Social Feed Manager (SFM) empowers social media researchers, students, and cultural heritage institutions to define and collect datasets from social media services. Its development is led by a project team at George Washington University Libraries, made up of software developers, archivists, and librarians.

In 2015, we evaluated the services and function we had been offering for several years with the earlier version of SFM and have focused our efforts on reshaping the app to meet the needs of use cases we’ve experienced and anticipate in the future. We have re-architected SFM to support multiple social media platforms and allow users to build collections without the mediation of a librarian or archivist.

Overview of Social Feed Manager

Project Scope and Objectives

User Stories

Development Roadmap

Project Team

Project Scope


Social Feed Manager (SFM) empowers social media researchers, students, archivists, librarians, and others to define and collect datasets from social media services. To support this work, SFM:

  • presents an easy-to-use web-based user interface that lets users define collections comprising sets of targeted accounts, keywords, and other search strategies appropriate to different platforms
  • lets users authorize SFM to collect data from those accounts, keywords, searches, and related web resources on those users’ behalf
  • uses a set of carefully managed processes to crawl, collect, and store this data, recording its actions in detail
  • makes collected information and metadata about crawls available to users, who may extract, filter, and export these to formats appropriate to their work.

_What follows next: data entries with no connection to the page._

Simulation summary

1. Au (111) on TaN-terminated Ta2N (−12−11): r²SCAN+rVV10 work of separation W_sep 3.07 J/m2, contact angle 0 deg, interfacial spacing d 2.23 Å
2. single-layer MoSSe (Se side down) supported on Mo (100): r²SCAN+rVV10 with HSE06 band edges (remark: the sheet didn't stay whole; this method failed a lab check: a barrier's change between two contacts, against spectra) barrier height Φ_Bn 0.912 eV, barrier height Φ_Bp 1.04 eV
3. Pm-3m RuAl(110) on F-43m InP(110): r²SCAN+rVV10 (remark: this method failed a lab check: work of separation) work of separation W_sep 2.54 J/m2
4. monolayer ZrS2 on Mo(100): r²SCAN+rVV10 (remark: the sheet didn't stay whole) unrelaxed work of separation W_sep 3.15 J/m2, height of the monolayer above the substrate surface 1.50 Å, contact work function 3.92 eV, sheet-induced vacuum level shift 1.39 eV
5. Cu (111) on top of ZnCN2 (110): r²SCAN+rVV10 (remark: this method failed a lab check: work of separation) work of separation W_sep 0.868 J/m2
6. Tc3Ru/HfO2 interface: r2SCAN (remark: a learned potential made the glass) work function of the separated electrode 4.27 eV, unrelaxed work of separation 2.52 J/m2
7. CrO2 (110) on top of TiN (100): r²SCAN+rVV10 work of separation W_sep 2.99 J/m2, minimum interfacial distance 1.76 Å, ΔΦ (CrO2 relative to TiN) 3.19 eV
8. 1L-LaOI/1L-MoTeSe: r²SCAN+rVV10 binding energy between the layers 13.0 meV Å⁻², vdW gap width 3.65 Å, interface dipole barrier -0.122 eV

Simulation summary

| crystal | case | theory | remark | intrinsic-atomic-orbital (IAO) charge of N (ground state) [e] |
|---|---|---|---|---|
| Si3N4 on polar Al0.25Ga0.75N surfaces | N atom (bonded to 2 Si at 1.70 to 1.72 Å and 1 Al at 1.85 Å; 1.0 Å into the amorphous Si3N4 from the interface at the metal face (0001) of Al0.25Ga0.75N) in a stack | hybrid DFT (HSE06) | one small model of the interface | -1.13 |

Computed values

crystal  system  functional  remark  result
SiI₄ surface species on a NiSi₂(111) slab with silicon termination  -  optB88-vdW//rev-vdW-DF2  the same calculation in rev-vdW-DF2 missed its lab check; an adsorbate has partly split  energy of adsorption (negative = exothermic) -1.09 eV; reaction energy to form it from the gases HI, SiH₄ and H₂ -3.83 eV
atomic O adsorbed on chlorinated α-Al2O3(0001), with 5.1 terminal Cl and 5.1 bridging OH per nm²  coverage 0.73 per nm²  ωB97M-V//r2SCAN+rVV10  not checked against measurements; at best metastable, as a reacted form is lower in r2SCAN+rVV10; a bond of the surface opens  adsorption energy, defined as E(adsorbate/surface) − E(surface) − E(free adsorbate) -1.60 eV; adsorption energy with respect to 1/2 O₂(g) 1.07 eV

Simulation summary

When LiScSi2O6 (C2/c) is calculated with G0W0@r2SCAN, the one-shot GW band gap is 8.92 eV.

We ran r2SCANh on CrCd₈Hg₃Te₁₂ (P1) and found that its volume is 35 Å³ per atom.

We ran DFT (r2SCAN) on Al₃Co₄Fe (Im-3m) and found that its spin polarization of the current (negative for minority spin) is 100 %, its lowest Drude plasma frequency in any crystal direction is 3.15 eV, its largest principal plasma frequency is 3.15 eV, its ρλ figure of merit is 18.0 10⁻¹⁶ Ω m², its best-axis resistivity scaling figure of merit ρ0 × λ is 18.0 10⁻¹⁶ Ω m² and its highest ρλ among the transport axes is 18.0 10⁻¹⁶ Ω m².

When Sn₄CaTe₅ (R-3m) is calculated with DFT (r2SCAN), the magnitude of the exchange splitting of the conduction band edge is 0.00 eV, the vertical energy gap from the conduction band edge to the next band up is 0.15 eV, the smallest separation ΔE_min to the next band for near-edge hole states is 0.52 eV, the lowest hole effective mass in any crystal direction is 0.06 m_0, the mh* along the heaviest direction is 0.35 m_0 and the magnitude of the exchange splitting of the valence band edge is 0.00 eV.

First-principles data

Crystal & Space group & Case & Functional & Calculated bandgap energy [eV] & experimental value \\
\hline
Al1 Fe2 Mn2 & R$\bar{3}$m & - & HISS & 0.0 & - \\
Cu1 Na1 Se1 & P$\bar{6}$m2 & - & HSE & 0.9 & - \\
Pb2TeCl2 & R-3m & - & rVV10 & 1.7 & - \\
Ga1 H4 Rb1 & F$\bar{4}$3m & +1% biaxial (111) strain at constant perpendicular cell length & PBE0 & 6.6 & - \\
Cd1 Li1 Na1 O2 & C2/m & ε$_{biax}$ = +1.5% in the (001) plane & HSE & 2.4 & - \\
Ca2 In1 Sn1 & P4/mmm & - & r²SCAN & 0.0 & - \\
Mo3 Sn2 V3 & R32 & - & HSEsol & 0.0 & - \\
In7N2P4As & R3m & -2.25% uniaxial strain along [11-20], other dimensions held & GGA-PBEsol & 0.0 & - \\
CdI2-type hafnium(IV) sulfide & - & - & r2SCAN0 & 2.8 & band gap = 1.96 eV (n-type) \\
chalcopyrite magnesium silicon diphosphide & I$\bar{4}$2d & uniaxial [100] strain of +3% & GGA-PBEsol & 1.0 & unstrained MgSiP2 (chalcopyrite, I-42d): band gap = 2.03 eV \\
Be1 S1 Te1 Zn1 & R3m & under uniaxial strain of +1.6% in the [0001] direction, other dimensions fixed & DD-RSH-CAM & 1.8 & - \\
Ag2 Pb1 Se2 & P$\bar{3}$m1 & - & mBJ & 1.0 & - \\
ordered SnS$_{0.25}$Se$_{0.25}$Te$_{0.5}$ & R$\bar{3}$m & - & GGA-PBEsol & 0.0 & - \\
Cu2 S2 Sn1 Te2 Zn1 & Fmm2 & P = 4 GPa & HSE & 0.6 & - \\
Hg3 S2 Se1 & P31m & - & r²SCAN & 0.0 & - \\
ordered MgSe$_{0.2}$Te$_{0.8}$ & I$\bar{4}$m2 & - & HSEsol & 2.9 & - \\
RuAu & P-3m1 & - & HSE & 0.0 & - \\
ordered Rb$_{0.5}$K$_{0.5}$AgSe & P4mm & - & vdW-DF-C09 & 0.5 & - \\
Rh2FeAl & P4/mmm & - & HSEsol & 0.0 & - \\
Ba2 Br2 Mg1 S2 & I4/mmm & - & WC & 2.4 & - \\
HfV5 & Cmmm & - & HSE & 0.0 & - \\
2H-tungsten(IV) selenide & - & uniaxial [11$\bar{2}$0] strain of -1.5% & r2SCAN+D3(BJ) & 1.1 & unstrained WSe2 (2H, P63/mmc): band gap = 1.2 eV \\
Al2 As4 B1 Ga1 & Pmm2 & - & WC & 0.6 & - \\
F4 La2 S2 Sr1 & I4/mmm & +1% biaxial (001) strain at constant perpendicular cell length & r2SCAN+rVV10 & 2.2 & - \\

Simulation summary

Calculations on amorphous Ge86Ti14 oxide with r2SCAN+rVV10 (remark: a learned potential made the glass; this method failed its lab check; its conductivities tend to be low) yield an Allen–Feldman κ at 600 K of 0.675 W/(m·K).
With r2SCAN+rVV10, we obtain for non-crystalline Si38.6O30.1N31.3 (remark: a learned potential made the glass; this method failed its lab check; its conductivities tend to be low) an Allen–Feldman κ at 100 K of 0.440 W/(m·K), an Allen–Feldman κ at 150 K of 0.683 W/(m·K), an Allen–Feldman κ at 200 K of 0.867 W/(m·K), an Allen–Feldman κ at 250 K of 1.01 W/(m·K), an Allen–Feldman κ at 400 K of 1.26 W/(m·K) and an Allen–Feldman κ at 500 K of 1.35 W/(m·K).
Calculations on non-crystalline Si28.4P4.2O67.4 with r2SCAN+rVV10 (remark: a learned potential made the glass; the cells have voids; this method failed its lab check; its conductivities tend to be low) yield an Allen–Feldman κ at 600 K of 1.04 W/(m·K).
With r2SCAN+rVV10, we obtain for non-crystalline antimony-tellurium (47 at.% Sb and 53 at.% Te) (remark: a learned potential made the glass; this method failed its lab check; its conductivities tend to be low) an Allen–Feldman κ at 100 K of 0.148 W/(m·K), an Allen–Feldman κ at 150 K of 0.154 W/(m·K), an Allen–Feldman κ at 200 K of 0.156 W/(m·K), an Allen–Feldman κ at 250 K of 0.157 W/(m·K), an Allen–Feldman κ at 400 K of 0.159 W/(m·K) and an Allen–Feldman κ at 500 K of 0.159 W/(m·K).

Simulation summary

Cu2BiSbS2F4 (Amm2) was studied in PET-MAD-S 1.6 (machine-learned potential) (remark: doubtful: the cell and its end members may not have kept one structure), where its energy of mixing from CuBiSF2 and CuSbSF2 in the Cmcm structure equals 6.103 meV/atom.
First-principles data

We ran PBE+D3(BJ) on Sb2S3 in Pnma (+0.75% uniaxial strain parallel to [010]) and found that its largest S–ligand distance in the first coordination shell is 2.674 Å and its average lateral strain is -0.256 %.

| formula | symmetry | method | result |
|---|---|---|---|
| TiNb2MoN4 | R-3m | PBE | magnetic moment 0.00 μB/atom |
| Li3MgZn4 | I-42d | r2SCAN | volume 14.7 Å³/atom |
| ReCoOsIr5 | P4/nmm | r2SCAN | volume 13.9 Å³/atom |
| lithium chloride monoammoniate (Li(NH3)Cl) | P21 | DD-r2SCANH | excess of the least direct gap over the band gap by DD-r2SCANH 0.00 eV |
| calcium nitride bromide (Ca2NBr) | R-3m | HSE06 | computed least direct gap 3.55 eV |
| Na3PO4 | I-42m | r2SCAN | computed band gap 4.54 eV |
| Ba2RhNbO6 | P-6m2 | r2SCAN | mass that the first step takes up as CO2 11.7 % |
| LiBe3AlO5 | P63mc | r2SCAN | formation energy -2.94 eV/atom |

InGa2AlSb4 [Pmm2, No. 25] (under biaxial strain of -2.25% in the (100) plane, other dimensions fixed) was studied in DFT-PBEsol, where its avg. NN distance r_NN equals 2.636 Å, its shortest center-to-vertex distance in the Sb coordination polyhedron equals 2.616 Å and its first-shell Sb bond distance (max.) equals 2.755 Å.
Within DFT (r2SCAN), zinc-blende CdSe [F-43m] (on the lattice of HgSe) is found to have an avg. NN distance r_NN of 2.682 Å and an average nearest-neighbor distance at the 4-coordinate Cd site of 2.682 Å.
WMo [Cmmm, No. 65] (+3% [100]/[001] shear strain) was studied in DFT-PBEsol, where its avg. NN distance r_NN equals 2.679 Å, its shortest center-to-vertex distance in the W coordination polyhedron equals 2.679 Å and its first-shell W bond distance (max.) equals 2.756 Å.
Within DFT-PBE, Sr2TiSnO6 [I4/m, No. 87] (+3% strain along [110], no Poisson relaxation) is found to have an avg. NN distance r_NN of 2.132 Å, a shortest center-to-vertex distance in the Sr coordination polyhedron of 2.654 Å and a first-shell Sr bond distance (max.) of 3.133 Å.
Within DFT-PBE, a nanosheet of GeSe (under an in-plane biaxial strain of +2%) is found to have an avg. NN distance r_NN of 2.536 Å, a thickness excluding van der Waals radii of 2.559 Å, a shortest center-to-vertex distance in the Se coordination polyhedron of 2.536 Å and a first-shell Se bond distance (max.) of 2.679 Å.
HfSiC2 [P63mc, No. 186] (using the TiSiC2 cell parameters) was studied in DFT-PBEsol, where its avg. NN distance r_NN equals 1.894 Å and its average nearest-neighbor distance at the 4-coordinate Hf site equals 2.052 Å.
Within DFT-PBEsol, ReO3-type AlF3 (under biaxial strain of -3% in the (001) plane, other dimensions fixed) is found to have an avg. NN distance r_NN of 1.772 Å, a shortest center-to-vertex distance in the F coordination polyhedron of 1.759 Å and a first-shell F bond distance (max.) of 1.813 Å.
MgCdHF3 [Cmcm] (on the lattice of MgZnHF3) was studied in DFT-PBEsol, where its avg. NN distance r_NN equals 1.830 Å and its average distance from the Cd site to its first coordination shell equals 1.702 Å.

Simulation summary

Within r2SCAN meta-GGA, a Ga atom (bonded to 4 O; 3.91 Å from the defect) at interstitial H (charge -1; as H on metal; nearest metals Zn at 1.6 Å, Zn at 1.8 Å, Zn at 3.3 Å, Ga at 3.4 Å and Ga at 3.7 Å) in amorphous InGaZnO4 of low density (5.24 g/cm³) (remark: such values missed their lab check; a learned potential made the glass; usually not the lowest form at this charge) is found to have a quadrupole coupling C_Q of ⁷¹Ga of 20.1 MHz and a field-gradient asymmetry η of 0.54.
Calculated properties

## cubic Sr₂NiO₄ in Fd3̄m
r²SCAN results
cell volume per atom: 15.2 Å³ per atom

## OsAl2 in I4/mmm
r²SCAN results
cell volume per atom: 13.8 Å³ per atom

## Sc₀.₂₃₃Ca₀.₇₆₇S in Fm3̄m, disordered solid solution
r²SCAN results
cell volume per atom: 21.6 Å³ per atom

## orthorhombic Ba₂SrIr in Cmmm
r²SCAN+rVV10 results
cell volume per atom: 46.8 Å³ per atom

## Nb₂.₂₅Ti₀.₇₅Se₄ in P6₃/m, disordered solid solution
r²SCAN results
cell volume per atom: 22.0 Å³ per atom

## tetragonal Sr₆Cu₃N₅ in P4₂mc
r²SCAN results
cell volume per atom: 19.5 Å³ per atom
observed: volume = 19.63 Å³/atom (diffraction)

## cubic perovskite strontium metasilicate
r²SCAN results
cell volume per atom: 9.8 Å³ per atom
observed: SrSiO3 (C2/c): volume = 14.87 Å³/atom (293 K, diffraction)

## rhombohedral Sc₂MgO in R3̄m
r²SCAN results
cell volume per atom: 17.2 Å³ per atom

## LaPd₂GaSb in P4/nmm, disordered solid solution
r²SCAN results
cell volume per atom: 21.3 Å³ per atom

## SrNb6O16 in Amm2
r²SCAN results
cell volume per atom: 12.9 Å³ per atom

## trigonal NiTeS in P3m1
r²SCAN+rVV10 results
cell volume per atom: 18.6 Å³ per atom

## orthorhombic Y₃C in Immm
r²SCAN+rVV10 results
cell volume per atom: 25.8 Å³ per atom

## monoclinic Tl₃TeCl₇ in Cm
r²SCAN+rVV10 results
cell volume per atom: 32.1 Å³ per atom

## Ag2Al2Se3S in C2
r²SCAN results
cell volume per atom: 23.7 Å³ per atom

## triclinic RbReH₂Cl₈ in P1̄
r²SCAN+rVV10 results
cell volume per atom: 25.1 Å³ per atom

## trigonal Ba₃TiSn₂O₉ in P3̄m1
r²SCAN results
cell volume per atom: 13.6 Å³ per atom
DFT results

GeSi10C (P3m1, no. 156) was studied in DFT (LDA), where its volume equals 18.1 A^3/atom.

cesium rubidium telluride (CsRbTe) (P4/nmm, no. 129) (+3% biaxial strain parallel to (001)) was studied in PBEsol+D3(BJ)-ATM, where its volume equals 51.5 A^3/atom.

SFM is designed around these key requirements:

  • Individual users must be able to create and export collections with a minimum of training and staff intervention.
  • Staff must be able to install, maintain, and support SFM based on a concise, clear set of documentation and automated management tools.
  • Developers must be able to add support for additional social media platforms by implementing code that follows a concise, clear set of documented design conventions.
  • Access to and use of social media data is subject to distinct terms of service offered by each platform; SFM will only support methods that fall clearly within these terms of service, such as using only supported API methods and respecting API rate limits.

Out of scope

These objectives are not directly supported by SFM:

  • SFM is not a primary access, discovery, publishing, dataset hosting/sharing, analysis, or archival platform for collected data. It may provide some baseline statistics, summarization, and browsing of collections in support of users and staff in defining, assessing, and exporting collections, but access, analysis, and long-term storage are complementary to sfm, rather than core functions.
  • SFM is not a general-purpose web crawling and archiving application; although it may support direct capture of web pages and sites, it is complementary to, rather than a substitute for, more established, robust tools like Heritrix.
  • SFM is not a “one-click install” application; although its installation is supported through automation tools, we assume most who deploy SFM will have some unix system administration skills on their team.